This column will add to a main problem with what is frequently written online:  I’m about to write my opinion of something about which I have almost no firsthand knowledge.  Kind of makes you want to click something else, doesn’t it?

I’m writing about the apparently pending transfer of Chapel Hill High School English teacher Anne Thompson.  I don’t know the teacher, I don’t have a child at the school, nor at her intended destination of Carrboro High.  I am not a member of any group that has fought the transfer nor have I been affiliated with the school board or administration in any way.  

Now that we’re clear on the many reasons I have absolutely no standing to have an opinion, here’s why I do:  I have a heart and compassion.  

From what I read on Chapelboro.com, this teacher is one year away from retirement and is still recovering from the death of her husband this past year.  Thompson has taught at CHHS for 26 years and to not be able to finish her career there seems as if it was decided by machines, not people.  If there were any reason to think we were talking about a teacher who was phoning it in, a lame duck, I certainly wouldn’t want any child at any school to receive less than the best but that doesn’t appear to be anyone’s concern about Anne Thompson.  

There are differing opinions/claims over whether this transfer has to do with some negative interactions Thompson may have had with the now-retired principal of CHHS.  Maybe it does. Maybe it doesn’t.  Maybe she did.  Maybe she didn’t.  He’s not there anymore.  She has one more year to teach.  Students seem to love her.  She’s being asked to learn new systems and a new curriculum in a place where she has no support system.  No one is at his/her most effective when new; it’s a trade-off that’s worth it when the change is one that’s going to build and vest over years.  That’s clearly not the case here.

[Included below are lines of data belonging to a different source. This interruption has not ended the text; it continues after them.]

DFT results

zirconium titanium zinc nitride (ZrTi₂ZnN) in P4/mmm / DFT-r2SCAN / ρλ along the worst axis 19.9 ×10⁻¹⁶ Ω m² / current spin polarization -55 %
Pd2Se in C2/c / DFT-r2SCAN / ρλ along the worst axis 14.3 ×10⁻¹⁶ Ω m²
Pt-Sn-Bi compound Pt₂SnBi in Pmmn / DFT-r2SCAN / ρλ along the worst axis 16.2 ×10⁻¹⁶ Ω m²
Ca-Pd-Sn-Bi compound Ca₃PdSn₃Bi₂ in P6̄2m / r2SCAN+rVV10 / ρλ along the worst axis 24.8 ×10⁻¹⁶ Ω m²
La-Ag-Au compound LaAgAu in P6̄m2 / DFT-r2SCAN / ρλ along the worst axis 17.7 ×10⁻¹⁶ Ω m²
Y-Pt-Au compound Y₅PtAu₂ in Pbam / DFT-r2SCAN / ρλ along the worst axis 45.0 ×10⁻¹⁶ Ω m²
Sc-Pt-Ga compound ScPtGa₂ in Cmcm / DFT-r2SCAN / ρλ along the worst axis 22.0 ×10⁻¹⁶ Ω m²
Sc-Co-Al compound Sc₄Co₅Al in P4/mmm / DFT-r2SCAN / ρλ along the worst axis 155 ×10⁻¹⁶ Ω m²
barium nickel arsenide (BaNi₂As₂) in C2/c / DFT-r2SCAN / ρλ along the worst axis 25.6 ×10⁻¹⁶ Ω m²
LaAgIn2 in Cmcm / DFT-r2SCAN / ρλ along the worst axis 40.9 ×10⁻¹⁶ Ω m²
Ag7In2Ga2 in C2/m / DFT-r2SCAN / ρλ along the worst axis 16.6 ×10⁻¹⁶ Ω m²
copper nickel selenide (CuNiSe₄) in P2₁/c / DFT-r2SCAN / ρλ along the worst axis 27.2 ×10⁻¹⁶ Ω m²
Hf5N2 in C2/c / DFT-r2SCAN / ρλ along the worst axis 27.3 ×10⁻¹⁶ Ω m²
Ca-La-Ru compound Ca₂LaRu in Cmcm / r2SCAN+rVV10 / ρλ along the worst axis 35.0 ×10⁻¹⁶ Ω m²
Mg-Cu-Au compound Mg₂CuAu₉ in P4/mmm / DFT-r2SCAN / ρλ along the worst axis 10.3 ×10⁻¹⁶ Ω m²
Sc-Rh-Pd compound Sc₈RhPd₂ in C2/m / DFT-r2SCAN / ρλ along the worst axis 41.0 ×10⁻¹⁶ Ω m²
Simulation summary

Crystal & Symmetry & System & Method & Remark & Result & measured \\
\hline
WTeO6 & Fm-3m & - & GGA-PBE & - & calculated smallest direct gap 0.271 eV & - \\
LaHf3Bi5 & P-62m & at 4.5 GPa & GGA-PBE & - & DOS near E_F (about ±0.2 eV) 0.474 states/eV per atom & - \\
Li2CoCl4 & #65 & - & HSE & - & maximum atom-resolved spin moment 2.656 μ_B & ordered moment = 2.19 μB (for Co, in a crystal that orders only below 7 K, at 3.5 K, by neutron diffraction, on a powder) \\
Mn2ReCSn & #123 & +1% (001) biaxial strain & GGA-PBEsol & - & magnetic moment 0.53 μB/atom & - \\
wurtzite GaAs & P63mc & +3.6% uniaxial strain along [0001] & GGA-PBEsol & - & average strain perpendicular to the loading direction -0.517 % & - \\
NbMo & R-3m & - & PW91 & - & calculated energy gap 0.00 eV & - \\
SnCdS2 & #187 & - & rev-vdW-DF2 & - & electron band mass 0.20 mₑ & - \\
1T-PtSSe & - & P3m1 site ordering, fraction of unlike pairs = 50% & rev-vdW-DF2 & doubtful: it includes the strain energy of another functional's geometry & relative energy vs. the P-3m1 ordering with 25% heteroatomic pairs -9.139 meV atom⁻¹ & - \\
PbHgSSe & #123 & - & PET-OMat-S (machine-learned potential) & - & ΔE_f -0.26 eV/atom & - \\
ZrSi3C2Ge2 & #156 & - & rSCAN & doubtful & DOS near E_F (about ±0.2 eV) 0.100 states/eV per atom & - \\
ordered PbZr0.5Ti0.5O3 & #123 & - & GGA-PBEsol & doubtful & electron band mass 0.74 mₑ & - \\
VPtPd2Si4 & #6 & - & GGA-PBE & - & V-site bond length averaged over the 6 nearest neighbours 2.481 Å & - \\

Q: What does DFT-HSE06 give for a neutral Al vacancy defect (VAl) (next to 6 Al, 3 Ga and 3 Zn) in Zn₂Ga₂Al₃ (P1̄, No. 2) (28-atom cell)?
A: The density of states N(E) averaged over approximately E_F ± 0.4 eV is 0.329 states/eV per atom.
With transition-state theory on PBE0-D3(BJ), we obtain for the gas-phase reaction InCl2(NiPr2) → InHCl2 + iPrN=CMe2 (remark: not checked against measurements) a log10(k∞/s⁻¹) at 200 °C of -2.4, a log10(k∞/s⁻¹) at 300 °C of 0.3 and a log10(k∞/s⁻¹) at 400 °C of 2.2. With ωB97M-V//r2SCAN+rVV10, we obtain for the reaction RuCp2 → Ru(C5H5)* + C5H5* (RuCp2 = bis(cyclopentadienyl)ruthenium) on amorphous Ta2O5 with 4.7 OH per nm² (1.27 nm² cell) (remark: not checked against measurements; one patch of a glass that a learned potential made; the slab has a lower form) an energy of the adsorbed products relative to the separated reactants of 1.12 eV.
DFT results

r2SCAN+rVV10 run on Ta4GeTe (0 0 1) surface (No. 129) finished: specific surface energy = 0.3 J/m²
r2SCAN+rVV10 run on CsPbF3 (P4mm), (201) surface finished: specific surface energy = 0.3 J/m²
r²SCAN run on BaSr3In5Ga3Ge15 (02-21) surface (No. 146) (remark: may be polar) finished: specific surface energy = 0.7 J/m²
r²SCAN run on CdZnGe2AsP3 (P1), (001) surface finished: specific surface energy = 0.7 J/m²
r²SCAN run on Tc3Ge (P63/mmc), (0001) surface finished: specific surface energy = 1.6 J/m²
r²SCAN run on KGa5SnP6 (R3m), (0001) surface (remark: may be polar) finished: specific surface energy = 0.6 J/m²
r²SCAN run on ScTiO2(BO3) (Cc), (111) surface finished: specific surface energy = 0.9 J/m²
r2SCAN+rVV10 run on TiSeS (0001) surface (No. 156) finished: specific surface energy = 0.2 J/m²
r²SCAN run on Ba2HfTaO6 (1 1 1) surface (No. 225) finished: specific surface energy = 1.5 J/m²
r²SCAN run on Zn4BeS5 (1 0 0) surface (No. 119) finished: specific surface energy = 0.6 J/m²
r²SCAN run on Mn5FeAs4 (P-4m2), (101) surface finished: specific surface energy = 0.7 J/m²
r²SCAN run on Hg2In4Sn3 (1 1 8) surface (No. 139) finished: specific surface energy = 0.3 J/m²
r²SCAN run on CaMnO3 (Pnma), (210) surface finished: specific surface energy = 1.6 J/m²
r2SCAN+rVV10 run on Ta3SeS8 (0 0 1) surface (No. 11) finished: specific surface energy = 0.2 J/m²
r²SCAN run on Ca3SnTe4 (3 1 0) surface (No. 221) finished: specific surface energy = 0.4 J/m²
r²SCAN run on Sr3Ca2YAlSn5O18 (1 0 0) surface (No. 4) finished: specific surface energy = 1.4 J/m²
r2SCAN+rVV10 run on CuN3 (1 0 0) surface (No. 141) finished: specific surface energy = 0.2 J/m²
r²SCAN run on HoScS3 (Pnma), (001) surface finished: specific surface energy = 0.9 J/m²
r²SCAN run on RuSb2Te (0 1 0) surface (No. 14) finished: specific surface energy = 0.8 J/m²
r²SCAN run on Ca2H2Te (01-11) surface (No. 164) finished: specific surface energy = 0.3 J/m²
r²SCAN run on Ca2Lu2TaN5 (1 0 -3) surface (No. 5) finished: specific surface energy = 1.0 J/m²
r²SCAN run on La2O (1 1 0) surface (No. 123) finished: specific surface energy = 0.7 J/m²
r²SCAN run on V2ReH (1 0 1) surface (No. 119) finished: specific surface energy = 3.0 J/m²
r²SCAN run on Pd5AgHg2 (1 1 0) surface (No. 139) finished: specific surface energy = 1.3 J/m²
r²SCAN run on Ti2NbPt3Al2Ge (0 1 1) surface (No. 44) finished: specific surface energy = 1.9 J/m²
PBEsol run on orthorhombic CrB (0 1 0) surface, without spin polarization finished: specific surface energy = 3.7 J/m²
r²SCAN run on Sc6Au5 (Immm), (001) surface finished: specific surface energy = 1.2 J/m²
r²SCAN run on K2Si4O9 (C2/m), (001) surface finished: specific surface energy = 0.3 J/m²
r2SCAN+rVV10 run on Mg2CdZnSe4 (1 0 2) surface (No. 121) finished: specific surface energy = 0.6 J/m²
r²SCAN run on BaAg8 (0 1 0) surface (No. 44) finished: specific surface energy = 0.7 J/m²
r²SCAN run on Sc3B5C (11-21) surface (No. 189) finished: specific surface energy = 2.4 J/m²
PBEsol run on LiAl3Si6 (0 0 1) surface (No. 51) finished: specific surface energy = 0.9 J/m²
Computed values

compound; space group; theory; remark; mean electron effective mass [m_e]
HgGaTeI; P3m1; r²SCAN+rVV10; doubtful; 0.27
Cu2ScAlSe4; Fmm2; DFT-PBEsol; -; 0.93
Ga5PAs3Sb; Imm2; r²SCAN+D3(BJ); -; 0.06
TlSbF₆; C2/m; HSE12s; doubtful; 0.90
RbGaSbH; P3m1; r²SCAN+D4; -; 0.08
Ba₃SrMg₂S₄Br₄; Amm2; AM05; -; 0.57
calcium zinc oxide CaZnO₂; Pmmn; r²SCAN+rVV10; -; 0.33
Zn₂GeTe₄; I-42m; r²SCAN+SOC; -; 0.51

Calculated properties

According to DFT-r2SCAN, tetragonal Zr$_{2}$PdZn (I4/mmm) has a principal component of the electric field gradient at the zirconium site of -1.74 ×10²¹ V/m², an EFG asymmetry parameter η at the Zr site of 0.00, an unsigned quadrupole coupling constant (QCC) of Zr of 7.42 MHz, a highest pure quadrupole resonance frequency of zirconium of 2.23 MHz, a principal component of the electric field gradient at the palladium site of -1.18 ×10²¹ V/m² and an EFG asymmetry parameter η at the Pd site of 0.00.
According to DFT-r2SCAN, tetragonal Ti$_{4}$CoGa (P4/mcc) has a Ti 3d PDOS at E$_{F}$ (states/eV/Ti atom) of 1.34, a Co 3d PDOS at E$_{F}$ (states/eV/Co atom) of 0.65, a Ga 4s PDOS at E$_{F}$ (states/eV/Ga atom) of 0.024 and a Ga 4p PDOS at E$_{F}$ (states/eV/Ga atom) of 0.33.
At the r²SCAN+rVV10 level, KNa5P2 (Immm) shows an E above hull of 63 meV atom⁻¹, a cohesive energy per atom of 2.10 eV/atom and a density of 1.56 g cm⁻³.
According to DFT-r2SCAN, Mg4IrAu2 (R-3m) has a mean net atomic charge of Mg from Bader analysis of 1.58 e, a mean net atomic charge of Ir from Bader analysis of -1.98 e and a mean net atomic charge of Au from Bader analysis of -2.17 e.
According to r²SCAN+rVV10, orthorhombic Cs$_{7}$TaP$_{4}$ (Pmn2$_{1}$) has a mean net atomic charge of Cs from Bader analysis of 0.69 e, a mean net atomic charge of Ta from Bader analysis of 1.56 e and a mean net atomic charge of P from Bader analysis of -1.59 e.
According to DFT-r2SCAN, La2Y3Sn4 (P21/c) has a tin 5s occupation number per atom of 1.4, a barycentre of the filled part of the Sn 5s band referenced to the Fermi energy of -7.13 eV, a tin 5p occupation number per atom of 3.1 and a barycentre of the filled part of the Sn 5p band referenced to the Fermi energy of -1.80 eV.
According to DFT-r2SCAN, SrAuScSe3 (Pnma) has a principal component of the electric field gradient at the strontium site of 2.83 ×10²¹ V/m², an EFG asymmetry parameter η at the Sr site of 0.20, an unsigned quadrupole coupling constant (QCC) of Sr of 20.9 MHz, a highest pure quadrupole resonance frequency of strontium of 3.47 MHz, a principal component of the electric field gradient at the scandium site of -1.40 ×10²¹ V/m² and an EFG asymmetry parameter η at the Sc site of 0.58.
According to r²SCAN+rVV10 shifted to the HSE06 gap, Cd3AsBrCl2 (Pm) has a computed absorption onset relative to the band gap of 0.09 eV, an energy at which direct absorption first reaches 10 per micrometre of 2.97 eV, an absorption coefficient at 589 nm from direct transitions of 1.9 per μm and an ideal solar conversion efficiency of a 0.5 micron thick PV cell without phonon-assisted absorption of 24.0 %.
First-principles data

A substitutional Ta impurity at the Hf site (TaHf) in K2PtCl6-type Rb$_{2}$HfCl$_{6}$ (substituted fraction x = 1/4) was studied in DFT-r2SCAN, where its substitutional energy equals 3.49 eV.

Within DFT-r2SCAN, a substitutional Al impurity at the Mg site (AlMg) (site 4 of 5) in ordered Mg$_{3}$In$_{0.75}$Ga$_{0.25}$ (space group P4/mmm) (substituted fraction x = 1/48) is found to have a substitutional energy of 0.30 eV.

Within AM05, a substitutional Si impurity at the Ga site (SiGa) (site 3 of 7) in Ga$_{7}$PAs$_{5}$Sb (space group P1) (substituted fraction x = 1/14) (remark: doubtful: it includes the strain energy of another functional's geometry) is found to have a substitutional energy of 1.17 eV.

Within r2SCAN+SOC, a substitutional Ag impurity at the Pd site (AgPd) in ScPdP (space group P31m) (substituted fraction x = 1/9) (remark: doubtful: it includes the strain energy of another functional's geometry) is found to have a substitutional energy of 1.50 eV.

Y substituting for Sr (site 3 of 3) in Sr3Sc4O9 (space group R3) (1 in 6) was studied in DFT-HSE06 (remark: doubtful: it includes the strain energy of another functional's geometry), where its substitutional energy equals 0.08 eV.

Ta substituting for Ti (site 1 of 3) in Ti5C3Si2 (space group R-3m) (1 in 20) was studied in DFT (LDA) (remark: doubtful: it includes the strain energy of another functional's geometry), where its substitutional energy equals 0.10 eV.

Within DFT-r2SCAN, a substitutional Ru impurity at the Ir site (RuIr) in skutterudite IrAs$_{3}$ (substituted fraction x = 1/8) is found to have a substitutional energy of 0.90 eV.

Within DFT-r2SCAN, a substitutional Co impurity at the Ir site (CoIr) in Ti$_{6}$IrPd (space group Pm-3) (substituted fraction x = 1/4) is found to have a substitutional energy of 2.24 eV.

Within PET-OMat-S (machine-learned potential), a substitutional Mo impurity at the Sn site (MoSn) in chalcopyrite CdSnAs$_{2}$ (substituted fraction x = 1/8) is found to have a substitutional energy of 1.69 eV.

Within r2SCAN+rVV10, a substitutional La impurity at the Sc site (LaSc) in ScIrCoGa (space group F-43m) (substituted fraction x = 1/8) is found to have a substitutional energy of 2.94 eV.

Within DFT (LDA), a substitutional Si impurity at the P site (SiP) in RbAlPH (space group P6$_{3}$mc) (substituted fraction x = 1/18) (remark: doubtful: it includes the strain energy of another functional's geometry) is found to have a substitutional energy of 2.58 eV.

A substitutional Ru impurity at the Ge site (RuGe) in thortveitite-type Sc$_{2}$Ge$_{2}$O$_{7}$ (substituted fraction x = 1/6) was studied in r2SCAN+D3(BJ)-ATM, where its substitutional energy equals 4.12 eV.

So what’s the business case for this transfer?  If there is a business case for this, or an educational case, I’ve not heard it.  If there is a human case for it, I can’t find it.  Are our schools teaching children to be kind, to consider all circumstances, to look beyond the obvious?  Or are we teaching them to be rigid and punitive?  In my uneducated view of this case, there’s a beautiful opportunity for school system leadership to show the strength inherent in flexibility.  That would be some savvy spending of power!